It is difficult to imagine the American climbing scene minus National Monuments. Teddy Roosevelt established Devils Tower in 1906, and since then, several iconic climbing areas such as Black Canyon of the Gunnison, Pinnacles, Joshua Tree, and Gates of the Arctic have been protected as presidential National Monuments. (Some of these areas have since been re-designated as National Parks by Congress.) President Barack Obama has created or expanded 22 National Monuments during his term—the most of any president, with over 2 million acres of public land protected.
However, presidential National Monuments can be controversial and somewhat tricky for recreational access. The Antiquities Act of 1906 gives the President of the United States the executive authority to proclaim a National Monument, a tool that is often used when Congressional gridlock prevents federal lands from being protected and conserved. In the late 1800s, early conservationists recognized that America’s historic and cultural treasures were being stolen by looters and needed to be protected. The Antiquities Act was easily passed by Congress and signed into law by President Theodore Roosevelt in 1906 in order to protect "historic landmarks, historic and prehistoric structures, and other objects of historic or scientific interest" as National Monuments.
Over the past century, many legislators (both state and federal) have criticized a President who chooses to proclaim a National Monument, on the basis that the designation may lack local support, prohibit mining and grazing, and weaken local economies. Despite criticisms, the Antiquities Act has been used by 16 presidents (both Democrat and Republican) to proclaim nearly 150 National Monuments, some of which have since changed designation or been abolished.
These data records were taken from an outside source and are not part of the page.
With GGA-PBEsol, we obtain for ThCr2Si2-type SrPd2Sb2 (space group I4/mmm) an a-axis length of 4.614 Å, a c lattice constant of 10.89 Å, a ρ_calc of 7.796 g/cm^3, a mean NN distance of 2.826 Å, a shortest Sr nearest-neighbour distance of 3.565 Å and a maximum distance from Sr to its first-shell neighbors of 4.007 Å. When it is measured, a = 4.588, c = 10.737 Å (high-temperature form, ThCr2Si2 type).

L12 Al$_{3}$Sc, Al-site Ga | PBEsol (remark: not checked against measurements) | change in formation energy at a hydrostatic volume change of -1.5% -9 meV | change in formation energy at a hydrostatic volume change of +1.5% 8 meV | change in formation energy at -2% biaxial strain in the (001) plane in the most favourable orientation -22 meV | change in formation energy at +2% biaxial strain in the (001) plane in the most favourable orientation 12 meV | change in formation energy at -1% strain under uniaxial stress along [100] in the most favourable orientation -5 meV | change in formation energy at +1% strain under uniaxial stress along [100] in the most favourable orientation 2 meV
clean Ru(0001) surface, reaction Hf(MeCp)2Me(OMe) → C14H19HfO* + H* (by C-H scission; Hf(MeCp)2Me(OMe) = methoxo(methyl)bis(methylcyclopentadienyl)hafnium) at a full inhibitor layer of ethanol (bound by EtOH → C2H5O* + ½ H2; 5.7 per nm²), simulation cell cross-section 1.57 nm² | optB88-vdW//r2SCAN+rVV10 (remark: not checked against measurements; an unconfirmed saddle) | transition-state energy (relative to the separated reactants) 1.02 eV | activation barrier (from the adsorbed state) 1.86 eV | shift of the transition-state energy by the inhibitor (inhibited less uninhibited surface, each at its best site) 2.60 eV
Simulation summary

According to LAK + Boltzmann transport, CsCl-type NiAl(110) capped with a thin melt-quenched SiOCH layer (layer with 61 atoms nm⁻², mean of 2 structures, cell cross-section 93 Å²) (remark: the same calculation in r2SCAN missed its lab check on pure metals; a learned potential made the layer) has a surface diffuseness 1 − p (0 = fully specular) of 0.893, a resistivity increase due to surface scattering times film thickness, per surface, for thick films, averaged over the direction of current flow of 12.43 μΩ cm nm, a thickness-normalised excess resistivity Δρ·d for one surface of a thick film, current in the [001] direction of 8.67 μΩ cm nm and a thickness-normalised excess resistivity Δρ·d for one surface of a thick film, current in the [11̄0] direction of 16.20 μΩ cm nm.
According to LAK with a full core hole on r²SCAN geometries, an O atom (neighbours Ga at 1.86 Å (which has 4 O), Ga at 1.88 Å (4 O), In at 2.20 Å (5 O); 2.41 Å from the defect) at an O vacancy (charge +2; the missing O was bonded to 2 Ga and 1 Zn; nearest metals Ga at 1.6 Å, Zn at 1.9 Å, Zn at 2.5 Å, Ga at 2.8 Å and Zn at 3.1 Å) in amorphous InGaZnO₄ (a-InGaZnO₄) (broadened by 1 eV, energy scale aligned to the experimental peak of ZnO) (remark: not checked against measurements; a learned potential made the glass; includes a lasting rearrangement of the glass) has an O K-edge absorption intensity at the top of peak 1 of 4 (as a cross section) of 0.97 Mb, an oxygen K-edge photoabsorption cross section at peak 2 of 4 of 0.98 Mb, an O K-edge XANES peak cross-section (peak 3 of 4) of 0.43 Mb and a peak absorption cross section σ_peak at the oxygen K edge (4th peak out of 4) of 0.40 Mb.
According to optB88-vdW//rev-vdW-DF2, O₂ on Ni/Si-terminated NiSi(111) (remark: the same calculation in rev-vdW-DF2 missed its lab check) has an Ead (negative = bound) of -3.25 eV and a formation energy with H₂O(g) and H₂(g) as reference states of 1.52 eV.
According to HSE06-D3//r²SCAN+rVV10, iPrOH adsorbed on amorphous SiO2 with 4.1 OH per nm² (coverage 0.69 per nm², intact) (remark: the same calculation in r2SCAN+rVV10 missed its lab check; one small patch, and a learned potential made the glass; the surface is metastable, as it has a lower form) has an energy of adsorption, negative when adsorption is favorable of -1.11 eV.
According to r²SCAN+rVV10, acetic acid (CH3COOH) on pristine GaAs(110) (coverage 0.74 × 10¹⁴ cm⁻², molecular state) (remark: this method missed its lab check) has an energy of adsorption, negative when adsorption is favorable of -1.10 eV.
According to r²SCAN+rVV10, an Al atom (bonded to O and 2 C, and to N of the surface) of intact adsorbed AlMe2(OiPr) on pristine TiN (100) facet (coverage 0.86 × 10¹⁴ cm⁻²) has a length of the Al–O bond of 1.79 Å, a d_min(Al–C) of 1.98 Å, a d_max(Al–C) of 1.99 Å, a r(Al_ads–N_surf) of 1.92 Å and a height above the topmost non-hydrogen atom of the adsorbate-free surface of 2.0 Å.
At the HSE06-D3(BJ)//r²SCAN+rVV10 level, the reaction O-H* + Hf(NMe2)4 → O-Hf(NMe2)3* + HNMe2 (first ligand exchange) on monoclinic HfO₂(001) ALD starting surface with 7.6 bridging hydroxyls (OH) per nm² (1.06 nm² surface cell) (remark: r2SCAN+rVV10 missed its lab check on barriers; a barrierless path may exist; a lower path may exist; crowded by its periodic images) shows a transition-state energy relative to the adsorbed state of 0.13 eV, a TS energy vs. separated reactants of -2.37 eV and an Eb,rev referenced to the adsorbed products of 0.31 eV.
According to LAK on r²SCAN geometries, SiGe (F-43m) with Ga on 3.12% of the Si sites (7.3×10²⁰ cm⁻³) (ordered alloy, periodic array of neutral dopants, at the undoped r2SCAN lattice, no spin-orbit coupling) (remark: not checked against measurements) has a VBM position above EF in the charged, jellium-compensated undoped cell with the same hole count of 0.289 eV.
Computed values

monoclinic Co2 Ni3 Pt2 (C2/m); r2SCAN meta-GGA; lowest optical phonon frequency at Γ (imaginary shown as negative) 102.3 cm⁻¹
orthorhombic B2 Ir1 (Pmmn); PET-OMat-S (machine-learned potential); lowest optical phonon frequency at Γ (imaginary shown as negative) 76.75 cm⁻¹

Computed values

* rhombohedral HfGa$_2$MgO$_6$ in No. 146: HLE17 electron band mass 0.43 m0
* trigonal AlGa$_2$PAs$_2$ in No. 156, at 3 GPa: r2SCAN electron band mass 0.34 m0
* Ba3Ga2Ge2 in Immm: r2SCAN formation enthalpy -0.68 eV atom⁻¹
* rhombohedral AlIn$_6$Sb$_3$As$_4$ in No. 160: HSE06 (remark: doubtful) density of states N(E) averaged over approximately E$_F$ ± 0.4 eV 0.392 states/eV per atom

First-principles data

formula  symmetry  theory  result
MgCdGe₂P₃As  P1  MACE-MPA-0 (machine-learned potential)  lowest zone-center optical phonon frequency (negative if imaginary) 66.11 cm⁻¹
CsTmO2  R-3m  DFT-PBEsol  enthalpy of formation -2.48 eV/atom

Simulation summary

Formula; Symmetry; System; Functional; Remark; Result
HfZr₂NbN₄; P4/mmm; (110) surface plane, 11.2 Å film; SG4; doubtful: it includes the strain energy of another functional's geometry; surface energy σ 1.6 J/m²
ordered GaP₀.₆As₀.₄; Cm; Se substitutional on As (site 2 of 2), 1 in 6; r²SCAN; -; "a-axis lattice constant 13.01 angstrom; unit-cell parameter b 3.924 angstrom; lattice constant c 9.592 angstrom; average distance from the dopant site to its 4 nearest neighbors 2.546 angstrom; relative variation of the volume per atom 0.817 %"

DFT results

At the r2SCAN0 level, Ba7Ca16HgBr48 (space group No. 162) shows a V/N of 36.0 Å³ per atom.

Computed values

HSE06 gives a Cd_Zn center in zinc telluride (1/16 substitution) a theoretical largest eigenvalue gap in the neighborhood of the Fermi level of 1.993 eV and a theoretical energy gap between occupied and unoccupied states of 1.993 eV. In experiments on undoped ZnTe (sphalerite, F-43m), the band gap is 2.25 eV (at Γ).
PBE predicts that a (100)-oriented ordered Si0.5Ge0.5 surface [Pmna, orthorhombic] (hydrogen-terminated film, 6.0 Å thick) has a VBM depth below vacuum of 4.76 eV.
r2SCAN predicts that ordered Ga0.2Al0.8As0.2Sb0.8 [P1, triclinic] has an average volume per atom of 28.0 Å^3/atom.
HSEsol gives a (100)-oriented ordered AlP0.5As0.5 surface [Pmn2_1, orthorhombic] (7.9 Å thick film) a theoretical E_g^dir of 1.905 eV.
r2SCAN+D3(BJ) gives a sheet of brucite MgH2O2 [P-3m1, trigonal] (1 ML) a thickness between the outermost atoms of 3.981 Å and a lattice parameter a of 3.115 Å.
r2SCAN predicts that chromium tetraboride [Immm, orthorhombic] has a theoretical energy gap of 0.00 eV.
LDA gives a sheet of yttrium monochloride [R-3m, rhombohedral] (2 monolayers) a cleavage energy of 0.19 J m-2.
LDA predicts that Pb2HfTiO6 [I4/m] (remark: doubtful) has an orientationally averaged effective hole mass (harmonic average) of 0.715 mₑ.
GFN1-xTB (tight binding) gives a neutral Vac_Ge center (next to 3 Ge and 1 Si) in ordered Ge2.5Si0.5C [P3m1, trigonal] (calculated in a cell of 32 atoms) a mean density of states in a window of roughly ±0.4 eV centred on E_F of 0.188 states/eV per atom.
WC gives a (10-10)-oriented zirconium(III) nitride surface [P6_3/mmc, hexagonal] (5.5 Å thick film) an electron work function of 3.47 eV. Measurements on ZrN (Fm-3m) find a work function of 3.9 eV.
MACE-MPA-0+D3(BJ) (machine-learned potential) predicts that a neutral Zn interstitial in MgZn2O3 [P3m1] (under +0.75% of biaxial strain in the (0001) plane ({111} on the underlying cubic axes), 24-atom cell, from the pure elements) has an energy of formation of 3.41 eV.
r2SCAN predicts that a (100)-oriented barium zirconium oxide surface [I4/mcm, tetragonal] (6.0 Å thick film) has a surface energy per unit area of 1.12 J m-2.
PBE gives CoNiGeSi [P4mm, tetragonal] (remark: doubtful: it includes the strain energy of another functional's geometry) a formation energy of -0.26 eV/atom.
PBE predicts that a neutral Vac_Ti center in ilmenite-type zinc metatitanate [R-3, rhombohedral] (40 atoms per supercell, pure elements as reference) (remark: doubtful: it includes the strain energy of another functional's geometry) has an energy of formation of 13.88 eV.
PW91 predicts that B-Nb2O5 [C2/c] has a theoretical largest eigenvalue gap in the neighborhood of the Fermi level of 2.421 eV and a theoretical energy gap between occupied and unoccupied states of 2.421 eV. Experiment gives Nb2O5 (phase not stated) a band gap of 3.49 eV.
PBE gives a (100)-oriented NbMnGe4 surface [C2/m, monoclinic] (16.8 Å thick film) a theoretical energy gap of 0.00 eV.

PBEsol run on Sr₂BiTaO₆ [P4/mmm, No. 123] finished: density of states N(E) averaged over approximately E_F ± 0.2 eV = 0.107 states/eV per atom
PBE run on Pd₂Au₃Cd₂Si₃ [P2/m, No. 10], constrained to the Pd₂Au₃In₂Si₃ lattice (remark: doubtful) finished: density of states N(E) averaged over approximately E_F ± 0.2 eV = 0.366 states/eV per atom
PBEsol run on Ta3Mo3N4 [P4mm], +6.75% shear strain between [001] and [110] finished: density of states N(E) averaged over approximately E_F ± 0.2 eV = 0.325 states/eV per atom, strain-induced change in total energy = 23.27 meV/atom, tangential stress = 9.713 GPa
LDA+SOC run on hcp Nb [P6₃/mmc, No. 194] finished: density of states N(E) averaged over approximately E_F ± 0.2 eV = 1.419 states/eV per atom
LDA run on 1T-PtSe2 [P-3m1], -1% biaxial strain in the (0001) plane finished: density of states N(E) averaged over approximately E_F ± 0.2 eV = 0.254 states/eV per atom, average Fermi velocity = 4.749 10⁵ m/s
LDA run on Hf₂Nb₃ [Fmmm, No. 69], under biaxial strain of +1.5% in the (100) plane finished: density of states N(E) averaged over approximately E_F ± 0.2 eV = 1.579 states/eV per atom
r2SCAN+rVV10 run on CuGaO₂ [Cmc2₁, No. 36], under biaxial strain of +1.5% in the (001) plane finished: density of states N(E) averaged over approximately E_F ± 0.2 eV = 0.333 states/eV per atom
r2SCAN run on MoP [P-6m2] finished: density of states N(E) averaged over approximately E_F ± 0.2 eV = 0.372 states/eV per atom, average Fermi velocity = 6.427 10⁵ m/s
r2SCAN+rVV10 run on SrRuO₃ [Pm-3m, No. 221], constrained to the SrNbO₃ lattice finished: density of states N(E) averaged over approximately E_F ± 0.2 eV = 0.261 states/eV per atom, degree of spin polarisation around E_F = -46.14 %, highest spin magnetic moment among all atomic sites = 1.853 μ_B; vs experiment: unstrained SrRuO3 (Pnma): ordered moment = 1.4 μB (for Ru, neutron powder diffraction)
rSCAN run on SnC [P3m1, No. 156] finished: density of states N(E) averaged over approximately E_F ± 0.2 eV = 0.087 states/eV per atom
PBE run on FeCo3 [Cmmm], +1.5% uniaxial strain along [001] finished: density of states N(E) averaged over approximately E_F ± 0.2 eV = 1.007 states/eV per atom, average Fermi velocity = 3.081 10⁵ m/s, degree of spin polarisation around E_F = -68.04 %, highest spin magnetic moment among all atomic sites = 2.510 μ_B
PBE run on HfRh3 [Pm-3m] finished: density of states N(E) averaged over approximately E_F ± 0.2 eV = 0.923 states/eV per atom, average Fermi velocity = 4.142 10⁵ m/s
WC run on RhCo₂ [P-3m1, No. 164] finished: density of states N(E) averaged over approximately E_F ± 0.2 eV = 1.054 states/eV per atom, degree of spin polarisation around E_F = -6.48 %, highest spin magnetic moment among all atomic sites = 1.697 μ_B
LDA run on In₂BiF [P4/nmm, No. 129] finished: density of states N(E) averaged over approximately E_F ± 0.2 eV = 0.273 states/eV per atom
LDA run on SnGe₉ [Imm2, No. 44], under uniaxial strain of -0.8% in the [001] direction finished: density of states N(E) averaged over approximately E_F ± 0.2 eV = 0.024 states/eV per atom, strain-induced change in total energy = 0.382 meV/atom, axial stress under uniaxial loading (tensile positive) = -0.656 GPa
revPBE run on BaSi₂ [I4₁/amd, No. 141] finished: density of states N(E) averaged over approximately E_F ± 0.2 eV = 0.328 states/eV per atom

First-principles data

With HSE12, we obtain for PbRuO3 [Pnma] (at 8 GPa) a magnetic moment per atom of 0.4 μB per atom. Calculations on α-MnMoO4-type chromium(III) vanadate (4.5 GPa) with r²SCAN+rVV10 yield a magnetic moment per atom of 0.5 μB per atom. With hybrid DFT (HSE06), we obtain for Co2Ni2Cu3 [Imm2] (-0.5% uniaxial strain along [001]) a magnetic moment per atom of 0.8 μB per atom. Calculations on YCrO3 [Pnma] (+0.8% uniaxial strain along [100]) with hybrid DFT (HSE06) (remark: not the ground state) yield a magnetic moment per atom of 0.6 μB per atom. With DFT (r2SCAN), we obtain for tetragonal CaNiO2 [#123] (4 GPa) a magnetic moment per atom of 0.1 μB per atom. Calculations on cubic Co3Si [#225] (at the lattice parameters of Ru3Si) with DFT (r2SCAN) yield a magnetic moment per atom of 1.3 μB per atom. With hybrid DFT (HSE06), we obtain for rhombohedral Sc2Fe3Ir [#166] (magnetic ordering: UUD) a magnetic moment per atom of 0.3 μB per atom. Calculations on monoclinic CrPd3Au [#15] (ferromagnetically ordered) with DFT (r2SCAN) yield a magnetic moment per atom of 0.8 μB per atom. Calculations on D019 Ni3In with r²SCAN+rVV10 yield a magnetic moment per atom of 0.2 μB per atom. With DFT (r2SCAN), we obtain for cubic NiIn2O4 [#227] (ferromagnetically ordered) a magnetic moment per atom of 0.3 μB per atom. With DFT-PBEsol, we obtain for WMn2InB4 [Pmmm] a magnetic moment per atom of 0.3 μB per atom. Calculations on orthorhombic TiCo3Pd5 [#44] with DFT-PBEsol yield a magnetic moment per atom of 0.6 μB per atom.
Calculated properties

With DFT (PBEsol), we obtain for a (110) slab of cubic LiZn in Pm-3m (t_film = 10.7 Å) an E_surf of 0.76 J m-2.
With DFT (PBEsol), we obtain for a (10-11) slab of rhombohedral GaAlO3 in R-3 (t_film = 16.1 Å) an E_surf of 1.95 J m-2.
Calculations on the (110) surface of zinc-blende GaSb in F-43m (4.4 Å film) with r2SCAN+D4 yield an E_surf of 0.55 J m-2.
Calculations on a (010) slab of scotlandite (lead(II) sulfite) (t_film = 8.1 Å) with DFT (LDA) (remark: doubtful: it includes the strain energy of another functional's geometry) yield an E_surf of 0.72 J m-2.
Calculations on a (100) slab of tetragonal Na4MgTe2Cl2 in I4/mmm (t_film = 8.8 Å) with DFT (r2SCAN) yield an E_surf of 0.19 J m-2.
With DFT (PBEsol), we obtain for a (11-20) slab of rhombohedral VTaC2 in R-3m (t_film = 6.2 Å) (remark: doubtful: it includes the strain energy of another functional's geometry) an E_surf of 3.49 J m-2.
Calculations on the (10-10) surface of PtCuSn2 in P-3m1 (14.2 Å film) with DFT (PBEsol) (remark: doubtful: it includes the strain energy of another functional's geometry) yield an E_surf of 1.04 J m-2.
With DFT (PBE), we obtain for a (001) slab of orthorhombic TiRuSi in Pnma (t_film = 10.9 Å) an E_surf of 2.41 J m-2.
Calculations on a (10-10) slab of hexagonal CsTaTe3 in P6_3/mmc (t_film = 13.8 Å) with PET-OMat-S (machine-learned potential) yield an E_surf of 0.04 J m-2.
Calculations on a (11-20) slab of trigonal Pb2SnSSe2 in P3m1 (t_film = 8.6 Å) with DFT (PBE) yield an E_surf of 0.20 J m-2.
With PW91, we obtain for the (11-20) surface of BaSi2 in P6/mmm (8.2 Å film) (remark: doubtful: it includes the strain energy of another functional's geometry) an E_surf of 0.29 J m-2.
With DFT (PBEsol), we obtain for the (110) surface of CdSe in Fm-3m (8.0 Å film) an E_surf of 0.52 J m-2.
With DFT (LDA), we obtain for a (11-20) slab of hexagonal palladium(II) selenide (PdSe) in P6_3/mmc (t_film = 7.6 Å) (remark: doubtful: it includes the strain energy of another functional's geometry) an E_surf of 0.84 J m-2.
Calculations on a (11-20) slab of hexagonal LuAuGe in P6_3mc (t_film = 4.3 Å) with DFT (PBE) (remark: doubtful: it includes the strain energy of another functional's geometry) yield an E_surf of 1.19 J m-2.
Calculations on the (010) surface of Ta2W3Mo in Cmm2 (4.5 Å film) with DFT (PBEsol) yield an E_surf of 3.12 J m-2.
Calculations on a (001) slab of rock-salt gadolinium mononitride (t_film = 4.9 Å) with PET-OMat-S (machine-learned potential) yield an E_surf of 0.71 J m-2.
With DFT (r2SCAN), we obtain for a (001) slab of tetragonal Ti2Ag in I4/mmm (t_film = 17.8 Å) (remark: doubtful: it includes the strain energy of another functional's geometry) an E_surf of 2.91 J m-2.
With DFT (LDA), we obtain for the (110) surface of MnFe in P4/mmm (8.6 Å film) (remark: doubtful) an E_surf of 4.22 J m-2.
Calculations on the (100) surface of RbNaLi2O2 in Pmn21 (5.2 Å film) with PET-MAD-S 1.6 (machine-learned potential) yield an E_surf of 0.48 J m-2.
With PET-OMAD-S (machine-learned potential), we obtain for a (101) slab of tetragonal Zr4AuP in P4/mcc (t_film = 6.2 Å) an E_surf of 1.62 J m-2.
With DFT (PBEsol), we obtain for a (010) slab of orthorhombic W3Ag2 in Fmmm (t_film = 6.7 Å) an E_surf of 2.30 J m-2.
Calculations on the (010) surface of PdNiGeSi in P21/m (6.9 Å film) with DFT (r2SCAN) (remark: doubtful: it includes the strain energy of another functional's geometry) yield an E_surf of 1.52 J m-2.
Calculations on the (010) surface of In6P3Sb2As in Cm (13.0 Å film) with DFT (PBEsol) yield an E_surf of 0.46 J m-2.
With MACE-MPA-0 (machine-learned potential), we obtain for a (10-10) slab of trigonal CoNiTe4 in P-3m1 (t_film = 13.3 Å) an E_surf of 0.46 J m-2.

Simulation summary

compound	space group	case	method	remark	result
Ni2PtMn	No. 47	uniaxial strain ε = -0.5% along [001]	PET-OMat-S (machine-learned potential)	-	cell volume per atom 12.7 Å^3/atom
Sc2ZnSiO6	No. 87	P = 2 GPa	LDA	doubtful	hole effective mass mh* harmonically averaged over directions 1.210 m_e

Within r²SCAN, NbRh6Zn5 (space group Cmmm, no. 65) is found to have an interband ε2 (3 eV) of 19 and an interband ε2 (5 eV) of 8.2. Within r²SCAN, Ba3Sr4Ag (space group P4/mmm, no. 123) is found to have a mean Bader charge (Ba) of 0.29 e, a mean Bader charge (Sr) of 0.21 e and a mean Bader charge (Ag) of -1.70 e. Ti2PdCuGa2 (space group P-6m2, no. 187) was studied in r²SCAN (remark: metallic, and in good metals electrons carry most of the heat), where its electronic thermal conductivity by Wiedemann Franz at 300 K (PBEsol) equals 19 W/(m K), its bulk over shear modulus equals 2.01, its longitudinal sound speed equals 5.61 km/s, its transverse sound speed equals 3.07 km/s, its mean sound speed equals 3.42 km/s, its Debye temperature equals 414 K and its minimum lattice thermal conductivity equals 1.1 W/(m K). Within r2SCAN with spin–orbit coupling, K2Ca2US6 (space group C2/m, no. 12) is found to have a valence spin splitting of 0.00 meV, a valence spin splitting coefficient α of 0.00 eV Å, a conduction spin splitting of 0.00 meV and a conduction spin splitting coefficient α of 0.00 eV Å. Within r²SCAN, L12 Ni3Pt (space group Pm-3m, no. 221) is found to have a states at the Fermi level per eV per atom of its element (Ni 3d) of 1.43 and a states at the Fermi level per eV per atom of its element (Pt 5d) of 0.48. Within r²SCAN, VRh2Ir (space group Ama2, no. 40) is found to have a permittivity at 633 nm (ε1) of 7.4 and a permittivity at 633 nm (ε2) of 64. Within r2SCAN+U shifted to the HSE06 gap, β-CoSO4 is found to have a refractive index at 589 nm (along a) of 1.72, a refractive index at 589 nm (along b) of 1.73 and a refractive index at 589 nm (along c) of 1.72. Within r²SCAN, BaCuAl (space group Pnma, no. 62) is found to have a colour CIELAB (L*) of 77, a colour CIELAB (a*) of 0.00, a colour CIELAB (b*) of 0.00 and a colour CIELAB (C*) of 0.00. EuCd11 (space group I4_1/amd, no. 141) was studied in r²SCAN, where its field gradient Vzz (Eu) equals -1.03 ×10²¹ V/m², its field gradient's asymmetry (Eu) equals 0.00, its quadrupole coupling size (Eu) equals 22.5 MHz and its highest NQR line (Eu) equals 6.74 MHz. Y2NiIr4Si3 (space group P-4m2, no. 115) was studied in r²SCAN, where its net magnetic moment equals 0.00 μB per atom. Within r²SCAN, LaY3 (space group Cmcm) is found to have a resistivity times mean free path along worst axis of 36.3 ×10⁻¹⁶ Ω m² and a spin polarisation of current of -21 %. K3MnPu2S6 (space group C2/m, no. 12) was studied in r2SCAN+rVV10, where its mean Bader basin volume (K) equals 20.7 Å³, its mean Bader basin volume (Mn) equals 12.6 Å³, its mean Bader basin volume (Pu) equals 19.6 Å³ and its mean Bader basin volume (S) equals 31.1 Å³. Within r2SCAN+rVV10, Ba5RhBi2 (space group Pbam, no. 55) is found to have an elastic constant (C44) of 23.3 GPa, an elastic constant (C55) of 16.1 GPa and an elastic constant (C66) of 14.7 GPa. Ba2RhTeO6 (space group R-3m, no. 166) was studied in r²SCAN, where its hole mass (in the ab plane) equals 0.29 m_e and its hole mass (along c) equals 2.1 m_e. Ba2Sc2P2O (space group I4/mmm, no. 139) was studied in r2SCAN+rVV10, where its shear modulus equals 24.7 GPa, its Young's modulus equals 60.3 GPa, its Poisson ratio equals 0.22, its density equals 3.93 g/cm³, its hydrostatic bulk modulus equals 26.1 GPa and its universal anisotropy index equals 4.7. Mg2ZrZn6 (space group P6/mmm) was studied in r²SCAN, where its interband ε2 (0.5 eV) equals 89, its interband ε2 (0.75 eV) equals 54, its interband ε2 (1 eV) equals 46, its interband ε2 (1.25 eV) equals 35, its interband ε2 (1.5 eV) equals 27 and its interband ε2 (2 eV) equals 18.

The Access Fund believes that climbing, and other forms of low-impact recreation, are appropriate ways for the public to experience National Monuments. But, it is important for climbers to understand what this designation means for climbing access. As President Obama wraps up his second term, we have seen, and expect to see more, new National Monument designations that could impact climbing. While Access Fund often supports the conservation goals of National Monument designations, we must acknowledge that National Monuments are created to protect antiquities, not climbing. In general, we prefer that Congress protect these areas through legislation, instead of the President using the Antiquities Act. Legislation is not bound by the confines of the Antiquities Act and can more easily protect recreation values. And since a law is passed after a majority of legislators agree, there is typically more support for legislated protection than for an executive order.
However, the Antiquities Act is an important conservation tool that we support. National Monument designations can be executed in a way that protect both antiquities and climbing, and the Access Fund policy team is working hard to ensure that the President understands the locations and values of climbing resources before making decisions. We have a much better chance of protecting climbing access if these recreational opportunities are acknowledged in the President’s National Monument proclamations. Having this acknowledgment is essential to ensuring that land management agencies develop plans that appropriately protect climbing opportunities, and it paves the way for our seat at the table when these plans are being developed.